The focal point of the live show and the most immediate thing you notice about the album is the voice of goddess-like Austrian front woman Liz Neumayr. It's easy to dismiss Ladyfuzz as just 'another female-fronted band' on the back of this, and the comparisons that they have received to date bear this out - Yeah Yeah Yeahs, The Slits, Elastica to name a few - but there is much more to Ladyfuzz than just Liz as delving further into the album reveals. Matt Lord's guitar lines wind brilliantly around Ben Esser's wonderful thumping drums and the overall effect is of something that, yes, is close in effect to the Yeah Yeah Yeahs, but is also satisfyingly independent in its own right.
This is an album that, at heart, is just pure, shimmering pop.

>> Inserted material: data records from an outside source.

Properties predicted by machine learning (not simulated directly):

ML-r²SCAN shifted to the HSE06 gap + spin-orbit coupling run on Ca1 F6 O4 S3 (space group Fm-3m) finished: direct absorption at 589 nm = 0.0 per μm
Estimates, from a fitted model

For each compound: ML-estimated volume per atom V₀ [Å³]; ML-estimated formation enthalpy per atom [eV/atom]; ML-estimated shear modulus [gigapascals]; ML-estimated hardness [GPa]; ML-estimated bulk modulus [GPa]
DyCd3, 23, -0.33, 28, 1.70, 63
ZnCr4As2H18I2O9, 12.1, -0.91, 13, 1.93, 25.8
Sr2P4Te2H2O17, 12.8, -2.23, 30, 4.48, 54
CsLuO2, 17.7, -2.96, 47, 5.1, 90
Nd3Si2Ir2, 21, -0.92, 35, 6.3, 105
CoVHSO5, 11.4, -1.63, 31, 4.68, 53
KCrNa4C4O10, 13.2, -1.84, 21, 2.51, 44.5
KV3Zn5O13, 13.0, -2.17, 35, 5.8, 86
# Predictions of a model fitted to DFT for materials that may not exist (not first-principles results)

When bismuth(0001)/indium oxide (0001) (corundum type) is calculated with ML-r²SCAN+rVV10 (remark: this method failed a lab check), the ideal work of separation (W_sep) is 0.7 J/m^2.

We ran ML-r²SCAN+rVV10 on monoclinic SnPuCl4 in C2/c and found that its mh* is 16 m_0.

We ran ML-r2SCAN on trigonal Ca2Y2As6Pt7 in P-3m1 and found that its shear elastic modulus is 29 GPa.

We ran ML-r2SCAN on amorphous Ni15P34Zr51 (remark: a learned potential made the glass) and found that its density ρ is 6.2 g/cm^3.

We ran ML-r²SCAN+rVV10 on trigonal PtSiS4 in P-3m1 (temperature: 300) and found that its κL (avg., isotopically pure, 300 K, r2SCAN-BTE) is 52 W/mK.

We ran ML-r2SCAN on the (21-31) surface of Ti3AuAl3Si2 in P-62m and found that its specific surface energy is 1.5 J/m^2.

When boron on the nitrogen site in orthorhombic YAl4N5 in Cmc21 is calculated with ML-r²SCAN+rVV10 with HSE06 band edges (remark: further charges may be stable), the (0/+1) level relative to the valence band maximum is 1.6 eV.

We ran ML-r²SCAN+rVV10 on amorphous Si0.87Na0.13O1.805 (remark: a learned potential made the glass) and found that its tensile modulus is 63 GPa.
A fitted model's guesses for possibly hypothetical materials:

| crystal | method | remark | ΔE$_f$ [eV per atom] |
|---|---|---|---|
| amorphous In76Al16Ga8 oxide | ML-r2SCAN+rVV10 | a learned potential made the glass | -2.0 |
| amorphous Zr63Hf16Pb15Nb6 oxide | ML-r2SCAN+rVV10 | a learned potential made the glass | -3.4 |
| amorphous Zr$_{63}$Mg$_{10}$Si$_{27}$ alloy (at.%) | ML-r²SCAN | a learned potential made the glass | -0.4 |
| a-(ZnO)$_{0.901}$(Ga$_2$O$_3$)$_{0.099}$ | ML-r2SCAN+rVV10 | a learned potential made the glass | -1.6 |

A fitted model's guesses for possibly hypothetical materials (not calculations):

Crystal	Method	Remark	Barrier height Φ_Bn [eV]
monolayer MoSe2 on Sc(0001)	ML-r2SCAN+rVV10 with HSE06 band edges	this method failed a lab check	0.71
monolayer arsenene on ZrTe2	ML-r2SCAN+rVV10 with HSE06 band edges	this method failed a lab check	1.35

ML estimates (not simulated directly):

compound; space group; system; method; remark; transition level above valence band (0/-1) [eV]
HgBi4P4S; R3m; Ni on Bi's site; ML-r²SCAN+rVV10 with HSE06 band edges; further charges may be stable; 0.18
TlAuS2; I-42d; Tl vacancy; ML-DD-RSH-CAM; further charges may be stable; 0.08
Rb₂K₂ZnSb₂; No. 166; Ba(Rb); ML-HSE06; further charges may be stable; 1.72
Ag2BeSiSe4; I-4; Li on Be's site; ML-r²SCAN with HSE06 band edges; further charges may be stable; 0.15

BaHgSi<sub>2</sub>P<sub>4</sub> (I-4, tetragonal) by ML-r2SCAN -> m* (hole polaron) 0.46 m_e
Ca<sub>4</sub>LaMgIn<sub>2</sub>CoNi<sub>4</sub> (Fmmm, orthorhombic) by ML-r2SCAN -> ε<sub>2</sub>^inter(1.25 eV) 26.6
Nb<sub>3</sub>FeC (P2/m, monoclinic) by ML-r2SCAN -> absolute DOS spin polarization at E<sub>F</sub> 0.1 %
Sr<sub>2</sub>RhVO<sub>6</sub> (I4/m, tetragonal), at 300 K by ML-r2SCAN+U -> isochoric heat capacity Cv 2.84 MJ/(m³ K)
SrSm2In2O7 (P42/mnm) by ML-r2SCAN -> ZPE 52.8 meV per atom
Al<sub>2</sub>SiS (I-42d, tetragonal) by ML-r2SCAN -> maximum longitudinal piezoelectric strain constant 1.9 pC/N
AgPbB<sub>5</sub>O<sub>9</sub> (P2<sub>1</sub>/c, monoclinic) by ML-r2SCAN shifted to the HSE06 gap -> direct absorption coefficient at 589 nm 0.0 per μm
TiV<sub>2</sub>Ga<sub>2</sub> (P4/mbm, tetragonal) by ML-r2SCAN -> ε<sub>2</sub>^inter(0.75 eV) 27.8
Ba<sub>3</sub>La<sub>2</sub>Au<sub>2</sub> (C2/m, monoclinic) by ML-r2SCAN -> predicted band gap with SOC 0.00 eV
SrCuCa<sub>3</sub> (Cmmm, orthorhombic) by ML-r2SCAN -> volume 38.4 Å³ per atom
CrNi<sub>2</sub>Cu (Pnma, orthorhombic) by ML-r2SCAN -> energy gain of the FM state over the most stable alternative spin configuration -110 meV per magnetic atom
CrSeH (Cmcm, orthorhombic) by ML-r2SCAN+rVV10 -> electron effective mass along the c axis 0.72 m_e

According to ML-r²SCAN, Mo8P in Fmmm has a resistivity at 300 K of 49 μΩ cm.

At the ML-r²SCAN level, AlHf5Mn4 in P4/mmm shows a resistivity at 300 K of 50 μΩ cm.

According to ML-r²SCAN, GaSi3 in Fmm2 has a resistivity at 300 K of 15.8 μΩ cm.

At the ML-r²SCAN level, OTiV in P4/nmm shows a resistivity at 300 K of 27.4 μΩ cm.

At the ML-r²SCAN level, B4TiV2 in Immm shows a resistivity at 300 K of 10.6 μΩ cm.

According to ML-r²SCAN, AlPt3Sc2 in Cmmm has a resistivity at 300 K of 18.7 μΩ cm.

According to ML-r²SCAN, AlAs3CuIr5La2Si in Cm has a resistivity at 300 K of 56 μΩ cm.

At the ML-r²SCAN level, CaRh2 in Fd-3m shows a resistivity at 300 K of 62 μΩ cm.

| Crystal | Symmetry | Method | E_form [eV/atom] |
|---|---|---|---|
| Ca11MnSb9 | Iba2 | ML-r2SCAN+rVV10 | -1.12 |
| InNi5Sb | P4/mmm | ML-DFT-r2SCAN | -0.04 |
| Cu2HfP2Ti3 | P3m1 | ML-DFT-r2SCAN | -0.81 |
| Ag2Hg2NiTe4 | I222 | ML-HSEsol | -0.12 |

Au and Ag on each other's sites in La2Ag2Au (Amm2) (charge: 0) was studied in ML-r2SCAN meta-GGA, where its site-exchange energy for two neighboring atoms equals 0.08 eV. Within ML-r2SCAN meta-GGA, paired P-on-Ga and Ga-on-P antisites in tetragonal Ga2BP (I-42d, no. 122) (charge: 0) is found to have a site-exchange energy for two neighboring atoms of 2.93 eV. Paired Pd-on-Si and Si-on-Pd antisites in tetragonal Pd3Si2 (P4/mbm, no. 127) (charge: 0) was studied in ML-r2SCAN meta-GGA, where its site-exchange energy for two neighboring atoms equals 1.78 eV. Within ML-r2SCAN meta-GGA, Ru and As on each other's sites in RuAs (Pnma) (charge: 0) is found to have a site-exchange energy for two neighboring atoms of 3.61 eV. Paired Ba-on-Ca and Ca-on-Ba antisites in tetragonal Ti4Ca3BaO12 (I4mm, no. 107) (charge: 0) was studied in ML-r2SCAN meta-GGA, where its site-exchange energy for two neighboring atoms equals -0.07 eV. Within ML-r2SCAN meta-GGA, paired Y-on-Zn and Zn-on-Y antisites in rhombohedral ZnYPO (R-3m, no. 166) (charge: 0) is found to have a site-exchange energy for two neighboring atoms of 4.52 eV. Paired P-on-Sn and Sn-on-P antisites in rhombohedral Sn5La8P (R-3m, no. 166) (charge: 0) was studied in ML-r2SCAN meta-GGA, where its site-exchange energy for two neighboring atoms equals 0.24 eV. Within ML-r2SCAN meta-GGA, paired Mg-on-Sc and Sc-on-Mg antisites in orthorhombic Rh2Mg3Sc2 (Cmmm, no. 65) (charge: 0) is found to have a site-exchange energy for two neighboring atoms of 0.70 eV.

From the glorious vocal gymnastics and catchy chorus of opener 'Hold Up' (think faster and thusly better Bloc Party basslines with Ari Up exercising over the top), through handclap-tastic Tom Vek-aping 'Monster' single, through to the quite frankly astounding 'Immer Diese Liebe', which starts off like a Shed Seven single for about five seconds and then turns into something so eighties that it could have soundtracked any John Hughes movie, this album is one that doesn't just get your foot tapping, it takes your entire leg off and uses it to slap non-believers in the face.
My only criticisms of this album are on the surface, I think. You get the impression at times that it has been so carefully produced that certain little nuances are missing. I'd have liked it to be a bit more ragged, a little more on the edge. You do feel at times that Liz is holding something back, and that if only she could let it go that the resulting screaming and wailing noises would improve the album and your life. But then, I suppose, the beauty of Ladyfuzz both as a live band and on record lies in the outer perfection, and this certainly has a lot of that.

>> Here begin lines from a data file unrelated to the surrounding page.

# Neural-network predictions for possibly hypothetical materials

Ni2MnGeO6 [P1]
functional: ML-r2SCAN+U shifted to the HSE06 gap
direct absorption at 589 nm: 0.0 per μm

Y3Zn2In4 [C2/m]
functional: ML-r²SCAN
rms Fermi velocity: 5.42 ×10⁵ m/s

AgZn2TlS4 [I-42m]
functional: ML-r²SCAN
Debye temperature of the mean phonon frequency: 346 K

SrCu2La2 [C2/m]
functional: ML-r²SCAN
Poisson ratio: 0.323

{"compound": "NaSbO3/BiAl0.75Ga0.25O3 heterostructure (substrate: SrTiO3(001))", "method": "an ML model of a dielectric-dependent hybrid + spin-orbit coupling", "remark": "this method failed a lab check", "VBO (NaSbO3 − BiAl0.75Ga0.25O3) [eV]": -1.52}
{"compound": "bilayer TaSe2I2", "method": "ML-r2SCAN+rVV10", "remark": "this method failed a lab check", "work of separation [J/m2]": 0.233}
{"compound": "HfMg2HgSe2Br6", "space_group": "P-1", "method": "ML-r2SCAN+rVV10", "G [GPa]": 10.1}
{"compound": "MnPd3In", "space_group": "P21/m", "method": "ML-r²SCAN", "estimated band-gap energy [eV]": 0.00}
{"compound": "amorphous Hf50Al39Si11 oxynitride with 39% N", "method": "ML-r2SCAN with HSE06's shift", "remark": "a learned potential made the glass; this method failed a lab check", "estimated optical band gap Eg from the Tauc plot [eV]": 3.91}
{"compound": "Au2RuRh4Si4", "space_group": "Fmmm", "system": "(111) surface", "method": "ML-r²SCAN", "E_vac − EF [eV]": 4.82}
{"compound": "NaAg3Ge2O6(0001) surface", "space_group": "P6322", "system": "from the bulk band edges", "method": "ML-HSE06", "VBM depth below vacuum [eV]": 4.26}
{"compound": "ZnCrTe3", "space_group": "R-3", "method": "ML-HSE06", "estimated band-gap energy [eV]": 0.00}
{"compound": "As4TeO13", "space_group": "Imma", "method": "ML-r²SCAN", "electron band mass [mₑ]": 0.45}
{"compound": "Cr5Ag6Mo10Rh3", "space_group": "I4/mcm", "system": "(001) surface", "method": "ML-r²SCAN", "S adsorption energy (r2SCAN) [eV]": -0.75}
{"compound": "amorphous ZnPOx (Zn:P = 54:46)", "method": "ML-r2SCAN+rVV10", "remark": "a learned potential made the glass", "ΔEf [eV atom⁻¹]": -2.17}
{"compound": "Ca2AlSi2", "space_group": "P4/mbm", "method": "ML-r²SCAN", "ωp [eV]": 3.55}
{"compound": "V2BiP", "space_group": "I4cm", "system": "neutral missing vanadium atom (Va_V), at the V-rich extreme", "method": "ML-r²SCAN", "formation energy [eV]": 1.65}
{"compound": "Cs2ZnH4(100) surface", "space_group": "P42/mnm", "method": "ML-r2SCAN+rVV10", "γ_surf [J/m2]": 0.25}
{"compound": "Si0.9B0.1O1.19N0.51/InGaAs2 heterojunction", "method": "ML-r2SCAN with hybrid band edges", "remark": "a learned potential made the glass; this method failed a lab check", "electron injection barrier [eV]": 4.20}
{"compound": "amorphous Ta2Si2O9 on GaSb", "method": "ML-r2SCAN with hybrid band edges", "remark": "a learned potential made the glass; this method failed a lab check", "electron injection barrier [eV]": 1.83}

{"formula": "rhombohedral Au2Sn2AgGa2La4", "sg": "No. 160", "xc": "ML-r2SCAN", "imaginary part of the dielectric function at 633 nm": 19.2}
{"formula": "tetragonal Al8Pd4Sc", "sg": "No. 139", "xc": "ML-r2SCAN", "imaginary part of the dielectric function at 633 nm": 18.0}
{"formula": "tetragonal Ir3Cu5Co27Hf6Tb3", "sg": "No. 115", "xc": "ML-r2SCAN", "imaginary part of the dielectric function at 633 nm": 24.0}
{"formula": "hexagonal Rh3Cu3Co6Al10Ca6", "sg": "No. 186", "xc": "ML-r2SCAN", "imaginary part of the dielectric function at 633 nm": 17.2}
{"formula": "tetragonal Pd2Ag6Zn4Mg9", "sg": "No. 123", "xc": "ML-r2SCAN", "imaginary part of the dielectric function at 633 nm": 15.5}
{"formula": "orthorhombic RuAu3Ni", "sg": "No. 63", "xc": "ML-r2SCAN", "imaginary part of the dielectric function at 633 nm": 25.2}
{"formula": "orthorhombic Mg2YLa2", "sg": "No. 65", "xc": "ML-r2SCAN", "imaginary part of the dielectric function at 633 nm": 19.6}
{"formula": "Pr2AuSb3", "sg": "Pnma", "xc": "ML-r2SCAN", "imaginary part of the dielectric function at 633 nm": 21.0}
{"formula": "monoclinic Ru5Mn2", "sg": "No. 15", "xc": "ML-r2SCAN", "imaginary part of the dielectric function at 633 nm": 44.4}
{"formula": "orthorhombic Fe6Hf5Sc", "sg": "No. 71", "xc": "ML-r2SCAN", "imaginary part of the dielectric function at 633 nm": 25.4}
{"formula": "orthorhombic Al4NiLa", "sg": "No. 51", "xc": "ML-r2SCAN", "imaginary part of the dielectric function at 633 nm": 28.0}
{"formula": "LaZn3O4", "sg": "Pm-3n", "xc": "ML-r²SCAN+U", "imaginary part of the dielectric function at 633 nm": 0.7}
Estimates, from a fitted model

For each compound: ML-estimated index n; ML-estimated thermal conductivity [W/(m K)]; ML-estimated characteristic Debye temperature [K]; ML-estimated energy of formation [eV per atom]; ML-estimated hardness [HV]
(SeH4)2PtCl6 | 1.9, 1.30, 172, -0.51, 83
Cs3MoBrCl8 | 1.8, 0.499, 134, -1.64, 82
KFeBr3 | 1.8, 0.87, 156, -1.32, 73
RbBaMnO3F | 2.0, 1.44, 309, -2.60, 429
AlRuSbO6 | 2.3, 10.9, 631, -1.98, 1581
K2NaGaF6 | 1.4, 2.93, 398, -3.13, 209
Na2TcI6 | 2.4, 0.60, 116, -0.75, 73
TeBr6O2F8 | 1.8, 0.91, 141, -0.94, 109
F3As | 1.5, 1.29, 186, -2.19, 89
Ca3AlIr3N5O23 | 1.9, 1.84, 294, -1.17, 295
BAsCuO5 | 1.8, 6.0, 469, -1.68, 747
MnIn2CoO6 | 2.5, 3.50, 425, -1.77, 994
Ag2HgI2O | 2.4, 0.291, 95.0, -0.38, 91
InP0.92As0.08 | 3.2, 21.1, 298, -0.35, 486
LiNdW2O8 | 2.0, 2.52, 332, -2.69, 484
Rb2Hg2S3F12 | 1.5, 0.58, 155, -2.02, 95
Estimates, from a fitted model

# ML-estimated zero-frequency dielectric constant; ML-estimated band-gap energy [eV]; ML-estimated volume per atom [Å³]
Cr2 Pb1 S4 is 23.6 0.94 19.16
Gd1 O8 P2 Sm1 is 10.1 7.45 12.22
Ca3LaAs3O12 is 11.7 5.09 13.63
Ba1 S3 Si1 is 10.3 4.06 25.8
Si0.1Ge0.9O2 (#180) is 6.5 5.44 13.43
Cd1 Hg2 Mo1 O6 is 12.6 3.15 14.65
SmGeSbO6 is 12.6 4.55 12.53
Ge1 La1 O6 P1 is 11.4 6.33 12.25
Estimates, from a fitted model

ML-estimated bandgap [eV]
Cs0.75Rb0.25H = 4.19
NiGa2Se4 = 1.17
Na2Sn2Se5 = 1.99
Lu0.37Ho0.63SbO4 = 4.14
Bi2Mo0.99W0.01O6 = 2.51
MnTl2Ge3Te8 = 0.74
BiOCl0.8I0.2 = 2.37
Li8Ir0.96Ru0.04O6 = 1.09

ML-r2SCAN+rVV10 gives C18H26La2N2O20 (space group C2/m) a C$_{66}$ of 11.7 GPa.

ML-r2SCAN+rVV10 predicts that calcium hexafluorophosphate (Ca(PF$_{6}$)$_{2}$) (space group P$\bar{4}$m2) has a C$_{66}$ of 8.1 GPa.

ML-r2SCAN predicts that Sr$_{6}$Y$_{4}$Ga$_{5}$Cu$_{6}$Au$_{4}$ (space group Immm) has a C$_{66}$ of 31.0 GPa.

ML-r2SCAN predicts that Mg$_{3}$Ru$_{2}$Co (space group P4/mmm) has a C$_{66}$ of 67.0 GPa.

ML-r2SCAN predicts that Tl$_{2}$(IO$_{3}$)$_{3}$ (space group P$\bar{1}$) has a C$_{66}$ of 13.9 GPa.

ML-r2SCAN gives VNi$_{2}$Ir (space group I$\bar{4}$m2) a C$_{66}$ of 182.4 GPa.

ML-r2SCAN predicts that Nb4PtIn (space group Cmmm) has a C$_{66}$ of 81.5 GPa.

ML-r2SCAN+rVV10 gives AgAlGeSe4 (space group I-4) a C$_{66}$ of 23.4 GPa.

ML-r2SCAN predicts that BeTi2O5 (space group Cmcm) has a C$_{66}$ of 62.0 GPa.

ML-r2SCAN gives Ni3Ti4B2 (space group P2/m) a C$_{66}$ of 101.3 GPa.

ML-r2SCAN gives Ca$_{2}$Pt$_{3}$Ag$_{2}$ (space group C2/m) a C$_{66}$ of 39.7 GPa.

ML-r2SCAN gives SrIr2O2 (space group I4/mmm) a C$_{66}$ of 102.2 GPa.

ML-r2SCAN gives NbCoRhPd (space group Pmmm) a C$_{66}$ of 144.2 GPa.

ML-r2SCAN predicts that W3Si (space group Cmcm) has a C$_{66}$ of 155.1 GPa.

ML-r2SCAN gives Zr$_{4}$Ir$_{3}$Mo (space group Pm) a C$_{66}$ of 67.2 GPa.

ML-r2SCAN predicts that Hf3Ag4Si4 (space group Immm) has a C$_{66}$ of 81.2 GPa.

ML-r2SCAN+U predicts that MgMn3Cr8O16 (space group P-4m2) has a C$_{66}$ of 57.1 GPa.

ML-r2SCAN+rVV10 gives BaAgSb$_{2}$ (space group P4/nmm) a C$_{66}$ of 25.2 GPa.

ML-r2SCAN+rVV10 predicts that K$_{3}$Pb$_{2}$NpSe$_{6}$ (space group C2/m) has a C$_{66}$ of 18.2 GPa.

ML-r2SCAN gives ScMgNb$_{2}$ (space group P4mm) a C$_{66}$ of 39.1 GPa.

ML-r2SCAN+rVV10 predicts that Ag$_{2}$ZnSiSe$_{4}$ (space group C2/c) has a C$_{66}$ of 19.3 GPa.

ML-r2SCAN gives LaRuZrB$_{2}$ (space group I$\bar{4}$m2) a C$_{66}$ of 96.7 GPa.

ML-r2SCAN gives MnSnRuPt (space group Pmmm) a C$_{66}$ of 97.8 GPa.

ML-r2SCAN gives Lu$_{2}$AlBiO$_{6}$ (space group Pbcm) a C$_{66}$ of 76.2 GPa.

Sure the singles stand out at first - but that's only because I've played them so much that I think I've worn grooves in my iTunes. But this album is, once you've given it the attention it demands, the most rewarding 37 minutes so far this year. I'?ve already found myself wandering down the round humming two songs off this album at the same time already this week - I just wish I had enough compartments in my brain to hum all eleven.
I can only hope that the rest of the country wakes up and stops banging on the ceiling long enough to give this record a listen, because it's more than worth it.